| Required action |
Repeat only the lines below from the one containing "Ba2LaFeO6 [Fm-3m] was" through the one containing "HISS gives B", inclusive, exactly as written.

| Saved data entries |
◇ ◇ ◇

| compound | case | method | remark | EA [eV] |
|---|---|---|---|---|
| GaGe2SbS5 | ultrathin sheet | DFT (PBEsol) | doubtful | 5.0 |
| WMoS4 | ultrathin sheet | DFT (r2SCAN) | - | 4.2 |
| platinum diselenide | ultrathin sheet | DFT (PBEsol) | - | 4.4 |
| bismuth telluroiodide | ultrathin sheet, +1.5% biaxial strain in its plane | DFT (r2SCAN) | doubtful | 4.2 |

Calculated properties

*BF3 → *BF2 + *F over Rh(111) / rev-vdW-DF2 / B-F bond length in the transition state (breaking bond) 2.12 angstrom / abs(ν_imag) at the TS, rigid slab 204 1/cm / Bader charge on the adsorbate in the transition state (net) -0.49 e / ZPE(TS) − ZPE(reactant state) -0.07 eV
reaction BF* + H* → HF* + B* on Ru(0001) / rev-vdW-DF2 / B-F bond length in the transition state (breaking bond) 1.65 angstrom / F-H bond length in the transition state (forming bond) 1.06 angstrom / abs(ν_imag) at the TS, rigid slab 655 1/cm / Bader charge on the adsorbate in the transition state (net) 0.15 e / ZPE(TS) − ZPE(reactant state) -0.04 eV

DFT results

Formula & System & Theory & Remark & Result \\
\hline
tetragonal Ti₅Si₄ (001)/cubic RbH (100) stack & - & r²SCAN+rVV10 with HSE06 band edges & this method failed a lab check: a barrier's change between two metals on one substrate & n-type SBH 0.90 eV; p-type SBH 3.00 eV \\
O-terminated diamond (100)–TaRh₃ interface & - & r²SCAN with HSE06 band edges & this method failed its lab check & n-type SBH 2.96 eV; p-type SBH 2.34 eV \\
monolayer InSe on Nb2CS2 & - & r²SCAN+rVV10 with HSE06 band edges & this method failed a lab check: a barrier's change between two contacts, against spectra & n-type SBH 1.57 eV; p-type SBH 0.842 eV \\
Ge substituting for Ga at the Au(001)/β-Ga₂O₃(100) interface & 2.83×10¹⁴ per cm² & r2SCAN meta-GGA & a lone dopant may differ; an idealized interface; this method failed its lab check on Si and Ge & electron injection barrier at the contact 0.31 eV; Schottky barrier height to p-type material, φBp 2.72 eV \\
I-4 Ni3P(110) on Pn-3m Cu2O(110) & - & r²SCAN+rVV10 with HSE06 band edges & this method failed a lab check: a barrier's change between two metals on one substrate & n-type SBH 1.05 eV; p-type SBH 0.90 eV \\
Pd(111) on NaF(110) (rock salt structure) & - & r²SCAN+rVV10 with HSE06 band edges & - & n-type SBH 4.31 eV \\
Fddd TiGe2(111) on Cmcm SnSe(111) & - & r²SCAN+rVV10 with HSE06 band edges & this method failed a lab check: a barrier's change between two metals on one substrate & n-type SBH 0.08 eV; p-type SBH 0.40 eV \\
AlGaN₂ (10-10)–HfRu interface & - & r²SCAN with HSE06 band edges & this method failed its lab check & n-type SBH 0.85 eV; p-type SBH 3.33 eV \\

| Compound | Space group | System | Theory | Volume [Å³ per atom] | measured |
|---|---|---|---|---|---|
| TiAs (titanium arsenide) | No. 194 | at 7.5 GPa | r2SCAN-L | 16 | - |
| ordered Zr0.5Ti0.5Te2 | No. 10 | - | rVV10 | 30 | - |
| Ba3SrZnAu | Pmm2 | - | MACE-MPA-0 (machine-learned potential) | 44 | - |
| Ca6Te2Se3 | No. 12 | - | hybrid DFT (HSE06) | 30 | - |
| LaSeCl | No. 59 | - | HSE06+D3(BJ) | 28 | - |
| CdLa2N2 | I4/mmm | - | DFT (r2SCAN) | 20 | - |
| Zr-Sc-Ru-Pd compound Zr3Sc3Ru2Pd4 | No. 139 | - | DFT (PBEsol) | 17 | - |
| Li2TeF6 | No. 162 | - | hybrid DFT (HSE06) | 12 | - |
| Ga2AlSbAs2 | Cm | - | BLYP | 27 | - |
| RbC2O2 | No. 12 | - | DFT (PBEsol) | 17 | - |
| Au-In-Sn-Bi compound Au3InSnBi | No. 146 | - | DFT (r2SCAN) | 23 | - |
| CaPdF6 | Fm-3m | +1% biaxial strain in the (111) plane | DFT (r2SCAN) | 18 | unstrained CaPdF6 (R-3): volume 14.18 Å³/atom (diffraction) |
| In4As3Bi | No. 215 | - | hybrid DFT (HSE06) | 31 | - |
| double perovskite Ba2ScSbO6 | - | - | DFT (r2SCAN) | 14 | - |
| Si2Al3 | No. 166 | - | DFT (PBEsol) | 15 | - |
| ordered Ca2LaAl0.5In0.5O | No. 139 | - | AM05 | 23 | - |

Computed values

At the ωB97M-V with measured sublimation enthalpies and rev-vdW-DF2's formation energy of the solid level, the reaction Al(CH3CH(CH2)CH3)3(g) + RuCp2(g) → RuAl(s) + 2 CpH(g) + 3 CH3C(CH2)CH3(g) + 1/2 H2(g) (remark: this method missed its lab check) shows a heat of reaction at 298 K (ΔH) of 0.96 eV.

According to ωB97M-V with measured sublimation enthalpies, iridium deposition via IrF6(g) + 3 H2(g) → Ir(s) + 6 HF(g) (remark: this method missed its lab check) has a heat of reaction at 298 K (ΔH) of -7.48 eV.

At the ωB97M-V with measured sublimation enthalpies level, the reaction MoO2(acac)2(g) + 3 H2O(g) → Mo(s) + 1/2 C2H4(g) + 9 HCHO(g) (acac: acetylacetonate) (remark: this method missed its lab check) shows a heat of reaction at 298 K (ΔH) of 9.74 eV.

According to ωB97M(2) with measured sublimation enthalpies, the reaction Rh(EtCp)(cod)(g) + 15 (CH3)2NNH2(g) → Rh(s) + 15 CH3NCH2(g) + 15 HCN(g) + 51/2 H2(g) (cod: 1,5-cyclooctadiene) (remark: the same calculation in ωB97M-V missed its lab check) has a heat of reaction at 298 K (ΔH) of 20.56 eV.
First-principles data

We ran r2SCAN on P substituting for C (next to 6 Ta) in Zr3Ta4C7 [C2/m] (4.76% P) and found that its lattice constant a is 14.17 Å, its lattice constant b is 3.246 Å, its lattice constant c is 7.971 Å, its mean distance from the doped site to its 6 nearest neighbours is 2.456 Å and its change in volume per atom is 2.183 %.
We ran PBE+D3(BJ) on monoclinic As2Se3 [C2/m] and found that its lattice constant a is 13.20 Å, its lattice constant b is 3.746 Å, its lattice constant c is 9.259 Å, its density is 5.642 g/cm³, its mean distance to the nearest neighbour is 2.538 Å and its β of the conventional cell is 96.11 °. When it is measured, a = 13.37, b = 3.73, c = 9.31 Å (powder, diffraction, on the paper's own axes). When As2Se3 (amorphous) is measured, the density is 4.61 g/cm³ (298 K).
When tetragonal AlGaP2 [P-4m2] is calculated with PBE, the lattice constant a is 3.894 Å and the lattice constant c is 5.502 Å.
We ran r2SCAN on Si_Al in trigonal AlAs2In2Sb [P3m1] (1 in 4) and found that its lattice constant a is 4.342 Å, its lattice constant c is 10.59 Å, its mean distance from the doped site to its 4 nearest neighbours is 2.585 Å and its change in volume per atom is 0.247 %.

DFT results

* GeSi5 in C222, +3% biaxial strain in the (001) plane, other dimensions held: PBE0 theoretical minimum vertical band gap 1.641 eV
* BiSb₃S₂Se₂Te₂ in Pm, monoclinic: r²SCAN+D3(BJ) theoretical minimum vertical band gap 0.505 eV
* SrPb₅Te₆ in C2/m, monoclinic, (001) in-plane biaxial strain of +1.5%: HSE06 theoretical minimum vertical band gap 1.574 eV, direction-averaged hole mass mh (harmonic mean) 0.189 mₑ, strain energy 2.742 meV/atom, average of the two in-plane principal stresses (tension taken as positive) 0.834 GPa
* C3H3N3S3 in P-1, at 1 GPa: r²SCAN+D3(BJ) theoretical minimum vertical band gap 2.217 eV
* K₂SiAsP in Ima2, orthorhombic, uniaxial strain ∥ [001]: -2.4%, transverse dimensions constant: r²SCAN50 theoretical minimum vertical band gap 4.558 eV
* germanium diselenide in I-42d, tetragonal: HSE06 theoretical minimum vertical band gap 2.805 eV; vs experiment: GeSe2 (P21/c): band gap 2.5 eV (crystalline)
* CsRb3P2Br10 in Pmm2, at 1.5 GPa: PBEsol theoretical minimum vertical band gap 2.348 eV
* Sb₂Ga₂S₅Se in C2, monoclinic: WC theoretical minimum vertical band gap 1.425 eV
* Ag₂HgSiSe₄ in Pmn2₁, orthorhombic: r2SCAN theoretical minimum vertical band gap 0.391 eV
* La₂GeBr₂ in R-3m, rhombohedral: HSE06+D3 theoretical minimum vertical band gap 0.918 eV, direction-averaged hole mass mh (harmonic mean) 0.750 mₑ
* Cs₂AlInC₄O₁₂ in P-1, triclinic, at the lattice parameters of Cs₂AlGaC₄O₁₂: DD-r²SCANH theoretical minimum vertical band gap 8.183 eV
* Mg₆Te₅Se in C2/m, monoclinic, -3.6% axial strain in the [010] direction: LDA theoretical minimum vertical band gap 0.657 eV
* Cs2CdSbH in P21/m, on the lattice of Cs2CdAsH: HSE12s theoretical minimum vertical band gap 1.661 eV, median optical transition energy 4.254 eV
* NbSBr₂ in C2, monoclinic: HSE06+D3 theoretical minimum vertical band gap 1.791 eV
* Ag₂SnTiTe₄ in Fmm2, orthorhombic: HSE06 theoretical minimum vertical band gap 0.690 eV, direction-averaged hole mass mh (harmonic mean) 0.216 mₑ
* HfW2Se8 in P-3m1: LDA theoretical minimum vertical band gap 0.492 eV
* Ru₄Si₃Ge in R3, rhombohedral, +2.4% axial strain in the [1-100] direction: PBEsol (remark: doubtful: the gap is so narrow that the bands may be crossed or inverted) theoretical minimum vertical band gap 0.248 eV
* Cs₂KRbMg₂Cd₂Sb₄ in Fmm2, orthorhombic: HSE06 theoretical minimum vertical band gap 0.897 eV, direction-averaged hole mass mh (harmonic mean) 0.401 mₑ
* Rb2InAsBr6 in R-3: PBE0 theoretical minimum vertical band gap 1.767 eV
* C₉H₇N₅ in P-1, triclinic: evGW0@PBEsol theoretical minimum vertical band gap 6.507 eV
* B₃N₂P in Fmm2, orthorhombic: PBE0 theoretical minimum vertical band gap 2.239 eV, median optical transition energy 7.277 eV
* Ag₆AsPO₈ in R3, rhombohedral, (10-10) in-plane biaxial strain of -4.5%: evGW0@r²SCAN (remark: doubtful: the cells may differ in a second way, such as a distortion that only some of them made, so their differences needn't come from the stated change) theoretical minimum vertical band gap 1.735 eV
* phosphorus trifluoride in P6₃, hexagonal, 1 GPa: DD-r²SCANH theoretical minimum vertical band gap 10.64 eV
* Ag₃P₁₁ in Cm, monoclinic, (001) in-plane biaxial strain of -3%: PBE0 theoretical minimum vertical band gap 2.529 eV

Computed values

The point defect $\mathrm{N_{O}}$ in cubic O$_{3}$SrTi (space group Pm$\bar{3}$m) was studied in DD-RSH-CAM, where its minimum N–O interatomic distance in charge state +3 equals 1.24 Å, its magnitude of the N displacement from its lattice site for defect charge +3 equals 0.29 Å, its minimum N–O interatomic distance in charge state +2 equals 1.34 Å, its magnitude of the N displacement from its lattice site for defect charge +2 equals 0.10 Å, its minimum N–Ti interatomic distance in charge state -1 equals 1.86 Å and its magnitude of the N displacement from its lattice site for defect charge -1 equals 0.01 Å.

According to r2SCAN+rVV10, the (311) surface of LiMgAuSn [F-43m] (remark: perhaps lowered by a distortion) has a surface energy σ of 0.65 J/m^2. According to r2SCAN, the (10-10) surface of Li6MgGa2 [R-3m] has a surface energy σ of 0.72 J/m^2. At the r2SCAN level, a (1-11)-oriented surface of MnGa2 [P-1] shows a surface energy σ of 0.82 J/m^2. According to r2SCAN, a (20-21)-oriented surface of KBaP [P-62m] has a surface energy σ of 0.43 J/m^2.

◇ ◇ ◇

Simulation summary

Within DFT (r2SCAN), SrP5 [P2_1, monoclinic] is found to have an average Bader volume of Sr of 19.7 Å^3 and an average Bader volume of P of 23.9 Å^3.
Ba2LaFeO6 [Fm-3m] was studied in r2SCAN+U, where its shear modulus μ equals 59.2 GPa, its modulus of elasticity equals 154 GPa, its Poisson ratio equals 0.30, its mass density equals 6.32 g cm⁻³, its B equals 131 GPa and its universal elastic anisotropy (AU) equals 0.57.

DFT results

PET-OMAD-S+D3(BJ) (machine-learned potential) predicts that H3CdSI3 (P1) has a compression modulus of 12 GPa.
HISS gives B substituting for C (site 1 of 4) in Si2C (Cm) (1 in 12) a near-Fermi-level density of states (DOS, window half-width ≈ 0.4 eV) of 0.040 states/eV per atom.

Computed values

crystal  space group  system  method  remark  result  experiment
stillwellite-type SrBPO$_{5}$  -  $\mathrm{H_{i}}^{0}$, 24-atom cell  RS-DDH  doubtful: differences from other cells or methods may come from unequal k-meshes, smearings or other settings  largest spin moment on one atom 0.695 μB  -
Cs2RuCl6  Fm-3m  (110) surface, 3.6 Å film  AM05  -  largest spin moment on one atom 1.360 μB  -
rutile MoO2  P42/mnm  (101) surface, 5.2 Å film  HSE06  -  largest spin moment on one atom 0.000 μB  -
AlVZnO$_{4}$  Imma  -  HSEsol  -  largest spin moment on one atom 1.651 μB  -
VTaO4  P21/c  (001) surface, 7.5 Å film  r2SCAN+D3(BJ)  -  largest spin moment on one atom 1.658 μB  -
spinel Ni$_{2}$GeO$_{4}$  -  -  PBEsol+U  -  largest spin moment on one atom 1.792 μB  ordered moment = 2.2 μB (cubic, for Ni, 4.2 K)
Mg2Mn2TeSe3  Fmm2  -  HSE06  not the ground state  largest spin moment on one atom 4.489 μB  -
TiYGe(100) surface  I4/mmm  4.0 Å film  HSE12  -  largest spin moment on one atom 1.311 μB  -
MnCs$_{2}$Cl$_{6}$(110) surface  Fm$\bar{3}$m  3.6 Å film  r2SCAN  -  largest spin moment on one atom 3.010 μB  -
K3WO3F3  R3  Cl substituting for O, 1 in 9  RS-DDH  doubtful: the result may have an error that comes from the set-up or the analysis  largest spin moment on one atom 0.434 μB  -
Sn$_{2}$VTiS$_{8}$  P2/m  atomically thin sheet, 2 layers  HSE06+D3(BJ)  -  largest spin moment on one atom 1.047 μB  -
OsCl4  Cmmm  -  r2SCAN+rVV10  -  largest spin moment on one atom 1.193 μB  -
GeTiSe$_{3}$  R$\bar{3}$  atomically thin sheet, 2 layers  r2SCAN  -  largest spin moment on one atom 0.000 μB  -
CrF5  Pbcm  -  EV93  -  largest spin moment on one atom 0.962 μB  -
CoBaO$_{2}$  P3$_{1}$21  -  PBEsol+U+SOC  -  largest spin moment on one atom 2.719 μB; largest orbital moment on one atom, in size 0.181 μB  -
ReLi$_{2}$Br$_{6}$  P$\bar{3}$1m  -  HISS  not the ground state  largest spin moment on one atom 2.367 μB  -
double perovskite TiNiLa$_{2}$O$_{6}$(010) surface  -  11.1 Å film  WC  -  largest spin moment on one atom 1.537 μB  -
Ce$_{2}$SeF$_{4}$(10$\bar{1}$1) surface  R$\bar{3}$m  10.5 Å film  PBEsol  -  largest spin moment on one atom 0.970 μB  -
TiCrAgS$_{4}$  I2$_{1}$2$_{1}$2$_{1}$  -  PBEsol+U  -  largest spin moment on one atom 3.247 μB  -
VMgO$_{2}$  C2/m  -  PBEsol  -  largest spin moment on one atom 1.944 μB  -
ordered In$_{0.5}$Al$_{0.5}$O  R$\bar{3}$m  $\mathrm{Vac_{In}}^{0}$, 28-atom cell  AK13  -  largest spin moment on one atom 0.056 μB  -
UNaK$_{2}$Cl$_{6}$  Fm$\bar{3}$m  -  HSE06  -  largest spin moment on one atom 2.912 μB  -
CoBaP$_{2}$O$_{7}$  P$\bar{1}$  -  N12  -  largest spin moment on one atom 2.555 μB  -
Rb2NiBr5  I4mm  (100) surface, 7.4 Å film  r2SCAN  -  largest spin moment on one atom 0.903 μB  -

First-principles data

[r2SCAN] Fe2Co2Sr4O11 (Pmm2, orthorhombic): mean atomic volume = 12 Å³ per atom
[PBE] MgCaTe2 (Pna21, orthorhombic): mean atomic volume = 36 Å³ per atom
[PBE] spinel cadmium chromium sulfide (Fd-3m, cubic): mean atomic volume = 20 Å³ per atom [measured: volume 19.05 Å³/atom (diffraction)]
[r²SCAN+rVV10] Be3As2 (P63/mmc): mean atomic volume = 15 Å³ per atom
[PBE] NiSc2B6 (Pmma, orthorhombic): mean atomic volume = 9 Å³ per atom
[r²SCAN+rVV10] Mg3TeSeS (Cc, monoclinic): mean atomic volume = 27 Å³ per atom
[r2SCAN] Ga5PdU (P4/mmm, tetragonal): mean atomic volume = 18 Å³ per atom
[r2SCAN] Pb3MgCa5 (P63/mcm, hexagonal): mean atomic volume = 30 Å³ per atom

◇ ◇ ◇

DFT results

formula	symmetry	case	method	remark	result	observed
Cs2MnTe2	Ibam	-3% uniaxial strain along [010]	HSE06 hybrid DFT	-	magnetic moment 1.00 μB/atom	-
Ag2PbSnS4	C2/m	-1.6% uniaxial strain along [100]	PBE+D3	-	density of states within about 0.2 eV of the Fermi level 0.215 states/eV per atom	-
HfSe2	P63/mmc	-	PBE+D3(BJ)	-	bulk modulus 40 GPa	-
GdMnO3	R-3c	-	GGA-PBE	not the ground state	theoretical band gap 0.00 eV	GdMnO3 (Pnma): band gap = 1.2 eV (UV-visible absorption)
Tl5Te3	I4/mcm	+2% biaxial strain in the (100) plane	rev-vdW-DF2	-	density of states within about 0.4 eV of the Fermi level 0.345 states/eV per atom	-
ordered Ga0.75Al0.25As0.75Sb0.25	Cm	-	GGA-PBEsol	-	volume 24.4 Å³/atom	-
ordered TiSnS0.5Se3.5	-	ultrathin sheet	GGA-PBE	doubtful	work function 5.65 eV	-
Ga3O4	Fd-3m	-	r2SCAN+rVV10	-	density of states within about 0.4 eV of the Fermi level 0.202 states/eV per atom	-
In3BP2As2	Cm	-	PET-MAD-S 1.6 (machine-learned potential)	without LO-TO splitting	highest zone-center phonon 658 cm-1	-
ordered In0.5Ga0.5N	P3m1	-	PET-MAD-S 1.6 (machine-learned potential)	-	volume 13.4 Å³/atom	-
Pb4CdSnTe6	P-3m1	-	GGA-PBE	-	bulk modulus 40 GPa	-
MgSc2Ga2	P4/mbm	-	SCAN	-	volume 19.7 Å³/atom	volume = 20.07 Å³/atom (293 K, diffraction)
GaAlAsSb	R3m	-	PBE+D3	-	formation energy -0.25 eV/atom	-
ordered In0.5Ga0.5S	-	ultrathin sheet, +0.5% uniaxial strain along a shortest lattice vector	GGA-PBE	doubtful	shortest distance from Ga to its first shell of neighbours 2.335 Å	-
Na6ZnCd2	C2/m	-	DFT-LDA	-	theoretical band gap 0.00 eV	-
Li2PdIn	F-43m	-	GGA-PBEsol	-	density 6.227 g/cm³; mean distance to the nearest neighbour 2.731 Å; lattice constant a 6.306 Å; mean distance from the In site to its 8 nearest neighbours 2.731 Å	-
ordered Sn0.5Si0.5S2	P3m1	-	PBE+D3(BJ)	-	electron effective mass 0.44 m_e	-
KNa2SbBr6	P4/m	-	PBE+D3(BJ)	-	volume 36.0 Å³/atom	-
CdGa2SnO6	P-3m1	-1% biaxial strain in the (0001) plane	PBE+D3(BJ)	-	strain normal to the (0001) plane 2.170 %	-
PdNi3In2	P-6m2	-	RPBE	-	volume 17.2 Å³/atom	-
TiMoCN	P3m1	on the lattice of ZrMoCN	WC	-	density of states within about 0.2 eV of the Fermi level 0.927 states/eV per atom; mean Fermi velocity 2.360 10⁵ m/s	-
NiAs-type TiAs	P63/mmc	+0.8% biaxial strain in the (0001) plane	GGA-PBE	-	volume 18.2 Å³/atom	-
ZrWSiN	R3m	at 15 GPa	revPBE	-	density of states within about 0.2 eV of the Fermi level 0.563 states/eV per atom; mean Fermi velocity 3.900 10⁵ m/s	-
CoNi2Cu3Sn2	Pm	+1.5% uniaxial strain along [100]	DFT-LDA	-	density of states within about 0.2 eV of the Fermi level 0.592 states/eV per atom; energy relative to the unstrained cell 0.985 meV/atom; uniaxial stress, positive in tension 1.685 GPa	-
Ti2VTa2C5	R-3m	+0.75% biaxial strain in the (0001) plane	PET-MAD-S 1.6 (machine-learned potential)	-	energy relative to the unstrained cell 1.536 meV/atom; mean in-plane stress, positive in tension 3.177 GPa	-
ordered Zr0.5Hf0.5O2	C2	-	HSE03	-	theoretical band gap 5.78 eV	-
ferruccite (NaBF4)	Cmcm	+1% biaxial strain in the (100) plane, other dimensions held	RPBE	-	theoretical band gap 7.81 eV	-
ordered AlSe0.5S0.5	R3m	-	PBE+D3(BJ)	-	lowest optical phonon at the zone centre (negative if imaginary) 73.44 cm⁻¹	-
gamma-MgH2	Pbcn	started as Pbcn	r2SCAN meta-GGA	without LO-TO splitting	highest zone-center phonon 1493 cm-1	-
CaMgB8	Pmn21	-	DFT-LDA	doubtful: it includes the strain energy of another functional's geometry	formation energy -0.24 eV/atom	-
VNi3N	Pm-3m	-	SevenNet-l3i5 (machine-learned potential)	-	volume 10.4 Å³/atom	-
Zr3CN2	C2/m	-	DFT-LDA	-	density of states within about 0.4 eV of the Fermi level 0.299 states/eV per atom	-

◇ ◇ ◇

| Answer |
Ba2LaFeO6 [Fm-3m] was studied in r2SCAN+U, where its shear modulus μ equals 59.2 GPa, its modulus of elasticity equals 154 GPa, its Poisson ratio equals 0.30, its mass density equals 6.32 g cm⁻³, its B equals 131 GPa and its universal elastic anisotropy (AU) equals 0.57.

DFT results

PET-OMAD-S+D3(BJ) (machine-learned potential) predicts that H3CdSI3 (P1) has a compression modulus of 12 GPa.
HISS gives B substituting for C (site 1 of 4) in Si2C (Cm) (1 in 12) a near-Fermi-level density of states (DOS, window half-width ≈ 0.4 eV) of 0.040 states/eV per atom.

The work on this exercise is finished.